What does it mean to use a cluster of machines to store graph in memory? If you use a cluster of machines, are you communicating the graph data between machines via network traffic? There was a diagram in a slide many lectures ago that stated bandwidth for network traffic and disk and I thought the conclusion we drew was that the bandwidths were similar. Why would we prefer using a cluster of machines to store a graph rather than storing it in disk?
@shreya_ravi, The spark lecture said that (http://35.227.169.186/cs149/fall21/lecture/spark/slide_6) cluster node's have roughly the same bandwidth from disk as the have across the network, and the bandwidth from memory is ~100x both.
So, it might be more advantageous to store a graph in memory across multiple machines, rather than a single one on disk, if we are compute bound. Even if the bandwidth is the same, having multiple CPUs processing the graph could make the cluster faster.
Depending on the problem setting, we might not need to communicate between nodes as often as we would read from disk.
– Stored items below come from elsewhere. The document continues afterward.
Ca$_{3}$Zr$_{2}$O$_{7}$ (I4/mmm), (100) facet, from the bulk band edges; ML-r²SCAN; ionisation energy 4.88 eV
gadolinium metaborate (GdB$_{3}$O$_{6}$) (Ibam), (011) facet, from the bulk band edges; ML-r2SCAN+rVV10; ionisation energy 7.56 eV
BeVZnCuAsO$_{8}$ (P-1), (010) facet, from the bulk band edges; ML-r²SCAN; ionisation energy 7.14 eV
ScAs3S6 (R-3m), (01-12) surface, from the bulk band edges; ML-r2SCAN+rVV10; ionisation energy 5.58 eV
La2Te2O9 (P-1), (100) surface, from the bulk band edges; ML-r²SCAN; ionisation energy 6.49 eV
Na2Zn2SnPt2PbS8 (P-1), (1-20) surface, from the bulk band edges; ML-HSE; ionisation energy 5.66 eV
Ba$_{4}$AlIr$_{2}$O$_{10}$ (Cmc2$_{1}$), (110) facet, from the bulk band edges; ML-HSE; ionisation energy 4.00 eV
Ca(S$_{3}$)$_{2}$ (Fddd), (001) facet, from the bulk band edges; ML-HSE; ionisation energy 6.33 eV
PdAuF$_{6}$ (P-1), (010) facet, from the bulk band edges; ML-HSE; ionisation energy 9.63 eV
Zn4GaAl5S12 (P1), (011) surface, from the bulk band edges; ML-r²SCAN; ionisation energy 6.59 eV
Sr3NF3 (P21/m), (001) surface, from the bulk band edges; ML-r²SCAN; ionisation energy 2.89 eV
Dy2HfSi4P2O18 (P-1), (100) surface, from the bulk band edges; ML-HSE (remark: 4f levels left out); ionisation energy 9.04 eV
Rb$_{2}$UTaO$_{6}$ (Fm-3m), (211) facet, from the bulk band edges; ML-HSE; ionisation energy 5.69 eV
Rb$_{5}$Li$_{2}$Ag$_{3}$O$_{5}$ (I4/mmm), (001) facet, from the bulk band edges; ML-r2SCAN+rVV10; ionisation energy 2.55 eV
Ti2ON2 (P4/m), (210) surface, from the bulk band edges; ML-HSE; ionisation energy 6.17 eV
FeAsO$_{4}$·H$_{2}$O (P-1), (001) facet, from the bulk band edges; ML-HSE; ionisation energy 8.77 eV
RbMnF$_{4}$·Ag$_{2}$O (C2/c), (10-1) facet, from the bulk band edges; ML-HSE; ionisation energy 5.90 eV
BaSrY$_{2}$S$_{5}$ (Cmcm), (010) facet, from the bulk band edges; ML-HSE; ionisation energy 5.29 eV
CaLaBS$_{4}$ (P2$_{1}$/m), (10-1) facet, from the bulk band edges; ML-r²SCAN; ionisation energy 4.91 eV
β-lutetium disilicate, (20-1) facet, from the bulk band edges; ML-HSE; ionisation energy 8.57 eV
MgV$_{2}$O$_{4}$ (I4$_{1}$/a), (211) facet, from the bulk band edges; ML-r²SCAN; ionisation energy 4.40 eV
CsW$_{3}$Cl$_{9}$ (P-3), (11-20) facet, from the bulk band edges; ML-HSE; ionisation energy 6.22 eV
Sr$_{2}$Ca$_{2}$As$_{2}$O (I4/mmm), (110) facet, from the bulk band edges; ML-r²SCAN; ionisation energy 2.44 eV
Ba$_{2}$CaSnTe$_{4}$ (P2/m), (001) facet, from the bulk band edges; ML-HSE; ionisation energy 3.31 eV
Neural-network predictions for real and hypothetical materials

Q: What does ML-r2SCAN + spin-orbit coupling give for ordered Ba0.5Sr0.5Pb4Se5 (P-1)?
A: The CB spin splitting is 0.0 meV.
Estimates, from a fitted model

# ML-estimated IP [eV]; ML-estimated bandgap [electronvolts]; ML-estimated heat of formation [eV atom⁻¹]
InAg3Se3 is 5.6 0.97 -0.32
Si3H18C5Br11N5 is 6.7 3.79 -0.49
SSbP is 5.4 1.54 -0.19
Sm3BaBr11 is 7.4 4.39 -2.3
Br2O is 6.8 2.07 -0.01
CH5N2InBr3 is 6.5 3.02 -0.49
P2_1/c SiIF3 is 8.2 6.10 -2.6
As2Te0.66Se2.34 is 5.3 1.12 -0.12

This might occur if our per-vertex computation is more local, e.g. some of the vertex centrality measures (https://en.wikipedia.org/wiki/Centrality) only rely on the neighborhood surrounding each vertex.
Please log in to leave a comment.
The idea of partitioning big graphs reminds me of SimRank (https://en.wikipedia.org/wiki/SimRank), where people work on approximate PageRank algorithms on big graphs.
The basic essence of SimRank is to trade off accuracy and speed; the approximate algorithm computes scores on smaller partitions of graph with a much faster speed; scores of node may not be as accurate as defined, but the bias is bound by a configurable threshold.